**Task prompt:**
From the data below, repeat exactly the lines from the line with "directions) 5.068 m_0" to the line with "mode 279 cm-1", both included.

(Data under study begins)

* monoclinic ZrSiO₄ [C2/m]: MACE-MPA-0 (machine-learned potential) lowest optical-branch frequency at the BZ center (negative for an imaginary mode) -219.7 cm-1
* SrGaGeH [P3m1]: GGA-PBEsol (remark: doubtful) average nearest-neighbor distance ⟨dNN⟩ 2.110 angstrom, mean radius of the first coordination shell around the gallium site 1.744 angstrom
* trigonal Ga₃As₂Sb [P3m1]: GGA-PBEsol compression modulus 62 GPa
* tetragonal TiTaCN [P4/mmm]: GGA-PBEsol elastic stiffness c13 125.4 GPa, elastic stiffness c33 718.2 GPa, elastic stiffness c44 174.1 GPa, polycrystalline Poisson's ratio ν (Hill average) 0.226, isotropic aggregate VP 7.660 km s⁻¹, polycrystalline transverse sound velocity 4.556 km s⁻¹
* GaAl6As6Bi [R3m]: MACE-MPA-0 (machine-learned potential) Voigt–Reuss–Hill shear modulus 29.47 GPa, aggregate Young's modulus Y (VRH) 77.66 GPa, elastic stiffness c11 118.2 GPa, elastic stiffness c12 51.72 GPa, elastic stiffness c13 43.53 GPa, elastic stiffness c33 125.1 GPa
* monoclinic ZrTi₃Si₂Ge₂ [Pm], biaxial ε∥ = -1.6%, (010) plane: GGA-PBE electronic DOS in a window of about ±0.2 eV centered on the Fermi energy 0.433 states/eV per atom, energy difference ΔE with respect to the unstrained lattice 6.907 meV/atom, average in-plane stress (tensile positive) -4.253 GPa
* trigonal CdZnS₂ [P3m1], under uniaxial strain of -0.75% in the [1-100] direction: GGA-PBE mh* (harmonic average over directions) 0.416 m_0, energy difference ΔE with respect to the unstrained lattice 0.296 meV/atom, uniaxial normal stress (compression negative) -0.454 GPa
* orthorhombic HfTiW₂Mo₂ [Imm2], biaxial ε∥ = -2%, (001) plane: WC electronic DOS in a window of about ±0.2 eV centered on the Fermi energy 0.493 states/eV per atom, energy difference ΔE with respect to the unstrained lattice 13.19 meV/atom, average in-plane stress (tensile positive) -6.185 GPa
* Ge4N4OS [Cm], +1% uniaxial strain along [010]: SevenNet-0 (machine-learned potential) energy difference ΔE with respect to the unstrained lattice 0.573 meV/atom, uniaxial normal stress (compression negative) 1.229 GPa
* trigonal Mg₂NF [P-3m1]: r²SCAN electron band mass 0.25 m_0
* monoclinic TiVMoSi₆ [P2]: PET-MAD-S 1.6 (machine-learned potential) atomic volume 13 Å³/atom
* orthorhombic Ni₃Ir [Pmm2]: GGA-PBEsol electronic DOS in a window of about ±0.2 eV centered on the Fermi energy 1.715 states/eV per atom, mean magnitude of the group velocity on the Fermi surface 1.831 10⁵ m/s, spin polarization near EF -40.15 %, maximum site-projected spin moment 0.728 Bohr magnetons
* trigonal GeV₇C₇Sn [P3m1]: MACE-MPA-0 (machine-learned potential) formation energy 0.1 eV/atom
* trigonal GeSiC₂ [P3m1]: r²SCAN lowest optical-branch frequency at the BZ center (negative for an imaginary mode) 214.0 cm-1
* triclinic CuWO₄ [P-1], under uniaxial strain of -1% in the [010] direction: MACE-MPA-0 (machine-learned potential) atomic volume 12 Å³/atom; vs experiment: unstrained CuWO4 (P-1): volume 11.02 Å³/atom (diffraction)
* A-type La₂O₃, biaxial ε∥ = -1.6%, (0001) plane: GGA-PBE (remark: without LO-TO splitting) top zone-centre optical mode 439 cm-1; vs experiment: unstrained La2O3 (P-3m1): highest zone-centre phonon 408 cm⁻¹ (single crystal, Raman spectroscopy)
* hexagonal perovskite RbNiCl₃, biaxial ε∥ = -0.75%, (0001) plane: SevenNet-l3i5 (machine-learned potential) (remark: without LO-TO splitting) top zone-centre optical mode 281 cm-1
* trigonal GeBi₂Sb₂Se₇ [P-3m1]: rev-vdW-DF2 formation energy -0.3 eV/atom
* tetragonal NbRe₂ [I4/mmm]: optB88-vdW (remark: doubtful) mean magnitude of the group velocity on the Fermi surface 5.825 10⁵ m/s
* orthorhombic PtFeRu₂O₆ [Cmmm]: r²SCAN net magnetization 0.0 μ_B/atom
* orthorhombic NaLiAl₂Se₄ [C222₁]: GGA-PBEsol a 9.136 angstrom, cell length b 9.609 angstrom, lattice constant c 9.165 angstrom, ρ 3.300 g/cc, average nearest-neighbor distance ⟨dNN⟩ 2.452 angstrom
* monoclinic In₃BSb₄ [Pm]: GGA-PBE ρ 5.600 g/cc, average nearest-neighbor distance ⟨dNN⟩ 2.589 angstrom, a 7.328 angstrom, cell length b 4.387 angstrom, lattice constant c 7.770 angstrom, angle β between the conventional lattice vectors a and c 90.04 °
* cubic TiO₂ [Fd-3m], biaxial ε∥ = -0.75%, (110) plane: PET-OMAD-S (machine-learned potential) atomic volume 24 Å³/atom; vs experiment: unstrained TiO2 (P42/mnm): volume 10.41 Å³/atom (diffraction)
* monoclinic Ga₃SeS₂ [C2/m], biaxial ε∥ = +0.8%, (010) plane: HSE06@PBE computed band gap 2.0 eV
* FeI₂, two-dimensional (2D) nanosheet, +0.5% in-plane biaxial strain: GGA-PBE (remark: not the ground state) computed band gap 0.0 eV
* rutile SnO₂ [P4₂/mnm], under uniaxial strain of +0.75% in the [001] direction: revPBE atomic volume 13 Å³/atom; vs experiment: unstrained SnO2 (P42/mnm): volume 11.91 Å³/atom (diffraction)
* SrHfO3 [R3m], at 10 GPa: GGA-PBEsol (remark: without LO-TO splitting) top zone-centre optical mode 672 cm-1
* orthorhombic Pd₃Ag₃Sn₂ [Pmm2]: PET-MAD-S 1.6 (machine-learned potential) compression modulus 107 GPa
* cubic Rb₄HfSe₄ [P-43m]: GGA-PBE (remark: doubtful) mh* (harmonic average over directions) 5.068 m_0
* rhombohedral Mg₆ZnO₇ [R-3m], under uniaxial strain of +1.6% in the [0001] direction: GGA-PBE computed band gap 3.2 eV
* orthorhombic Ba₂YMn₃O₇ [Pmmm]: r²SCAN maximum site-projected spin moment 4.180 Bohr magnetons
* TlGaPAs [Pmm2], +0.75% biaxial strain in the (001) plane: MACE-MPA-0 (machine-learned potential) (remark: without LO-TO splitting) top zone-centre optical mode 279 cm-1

(Data under study ends)
(Data under study begins)

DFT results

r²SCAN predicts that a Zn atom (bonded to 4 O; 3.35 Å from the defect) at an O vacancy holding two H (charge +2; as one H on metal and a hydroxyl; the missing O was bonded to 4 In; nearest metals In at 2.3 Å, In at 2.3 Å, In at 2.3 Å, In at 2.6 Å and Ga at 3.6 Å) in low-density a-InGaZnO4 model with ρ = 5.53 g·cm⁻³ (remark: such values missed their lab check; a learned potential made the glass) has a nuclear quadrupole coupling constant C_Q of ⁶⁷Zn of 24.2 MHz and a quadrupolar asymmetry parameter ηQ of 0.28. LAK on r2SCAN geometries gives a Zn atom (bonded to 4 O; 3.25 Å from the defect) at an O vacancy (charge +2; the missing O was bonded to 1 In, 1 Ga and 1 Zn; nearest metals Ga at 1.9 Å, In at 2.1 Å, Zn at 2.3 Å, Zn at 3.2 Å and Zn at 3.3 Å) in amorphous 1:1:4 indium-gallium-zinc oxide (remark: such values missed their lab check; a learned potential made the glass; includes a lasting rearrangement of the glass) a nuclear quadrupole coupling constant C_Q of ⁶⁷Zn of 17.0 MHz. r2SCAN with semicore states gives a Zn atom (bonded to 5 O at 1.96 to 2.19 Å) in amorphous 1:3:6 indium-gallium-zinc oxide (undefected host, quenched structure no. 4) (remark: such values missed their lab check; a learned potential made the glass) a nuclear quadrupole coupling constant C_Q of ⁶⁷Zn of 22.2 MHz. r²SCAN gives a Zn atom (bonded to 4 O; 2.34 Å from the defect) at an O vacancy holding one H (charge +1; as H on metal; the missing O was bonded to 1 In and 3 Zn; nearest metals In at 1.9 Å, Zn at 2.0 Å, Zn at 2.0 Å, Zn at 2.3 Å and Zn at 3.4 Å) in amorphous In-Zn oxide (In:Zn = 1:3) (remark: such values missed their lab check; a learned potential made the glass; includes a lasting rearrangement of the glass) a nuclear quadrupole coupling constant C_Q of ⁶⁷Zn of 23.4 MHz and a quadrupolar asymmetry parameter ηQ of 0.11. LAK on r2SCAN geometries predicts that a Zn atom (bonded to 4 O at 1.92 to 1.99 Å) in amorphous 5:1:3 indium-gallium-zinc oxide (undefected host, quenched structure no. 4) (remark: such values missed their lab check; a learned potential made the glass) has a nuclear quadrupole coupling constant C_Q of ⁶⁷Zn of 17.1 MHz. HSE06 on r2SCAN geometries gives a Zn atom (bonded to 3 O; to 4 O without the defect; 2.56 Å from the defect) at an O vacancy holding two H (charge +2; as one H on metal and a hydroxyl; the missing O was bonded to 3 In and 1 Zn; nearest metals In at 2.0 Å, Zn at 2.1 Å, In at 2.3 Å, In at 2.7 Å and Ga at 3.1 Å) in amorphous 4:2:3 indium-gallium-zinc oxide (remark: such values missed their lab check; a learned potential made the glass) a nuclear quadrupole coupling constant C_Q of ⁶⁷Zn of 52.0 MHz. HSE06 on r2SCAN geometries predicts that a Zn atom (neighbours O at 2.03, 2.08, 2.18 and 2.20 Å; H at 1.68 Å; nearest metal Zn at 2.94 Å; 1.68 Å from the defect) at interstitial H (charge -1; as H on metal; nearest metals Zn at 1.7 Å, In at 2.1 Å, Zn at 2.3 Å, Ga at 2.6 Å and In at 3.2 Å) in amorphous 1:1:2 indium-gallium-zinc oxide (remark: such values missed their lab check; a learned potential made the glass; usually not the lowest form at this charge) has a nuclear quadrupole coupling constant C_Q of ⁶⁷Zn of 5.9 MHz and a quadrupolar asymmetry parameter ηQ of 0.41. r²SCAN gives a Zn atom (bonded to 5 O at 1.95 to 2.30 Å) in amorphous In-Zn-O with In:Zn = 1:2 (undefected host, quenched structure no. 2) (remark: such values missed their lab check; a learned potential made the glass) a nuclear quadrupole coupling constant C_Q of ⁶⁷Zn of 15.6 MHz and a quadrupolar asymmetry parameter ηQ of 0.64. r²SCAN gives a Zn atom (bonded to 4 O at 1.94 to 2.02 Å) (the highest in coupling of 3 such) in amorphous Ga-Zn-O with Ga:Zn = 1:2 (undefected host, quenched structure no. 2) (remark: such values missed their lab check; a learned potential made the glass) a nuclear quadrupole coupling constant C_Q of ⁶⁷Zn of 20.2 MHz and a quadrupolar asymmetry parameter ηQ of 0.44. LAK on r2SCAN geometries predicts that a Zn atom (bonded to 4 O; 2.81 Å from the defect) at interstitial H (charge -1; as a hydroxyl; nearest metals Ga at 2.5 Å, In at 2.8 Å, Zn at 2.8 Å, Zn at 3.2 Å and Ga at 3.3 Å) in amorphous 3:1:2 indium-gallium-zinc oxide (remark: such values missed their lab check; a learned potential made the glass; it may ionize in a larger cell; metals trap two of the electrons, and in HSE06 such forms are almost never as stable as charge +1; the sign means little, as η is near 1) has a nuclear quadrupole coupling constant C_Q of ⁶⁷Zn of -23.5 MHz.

(Data under study ends)

**Exercise output:**
* cubic Rb₄HfSe₄ [P-43m]: GGA-PBE (remark: doubtful) mh* (harmonic average over directions) 5.068 m_0
* rhombohedral Mg₆ZnO₇ [R-3m], under uniaxial strain of +1.6% in the [0001] direction: GGA-PBE computed band gap 3.2 eV
* orthorhombic Ba₂YMn₃O₇ [Pmmm]: r²SCAN maximum site-projected spin moment 4.180 Bohr magnetons
* TlGaPAs [Pmm2], +0.75% biaxial strain in the (001) plane: MACE-MPA-0 (machine-learned potential) (remark: without LO-TO splitting) top zone-centre optical mode 279 cm-1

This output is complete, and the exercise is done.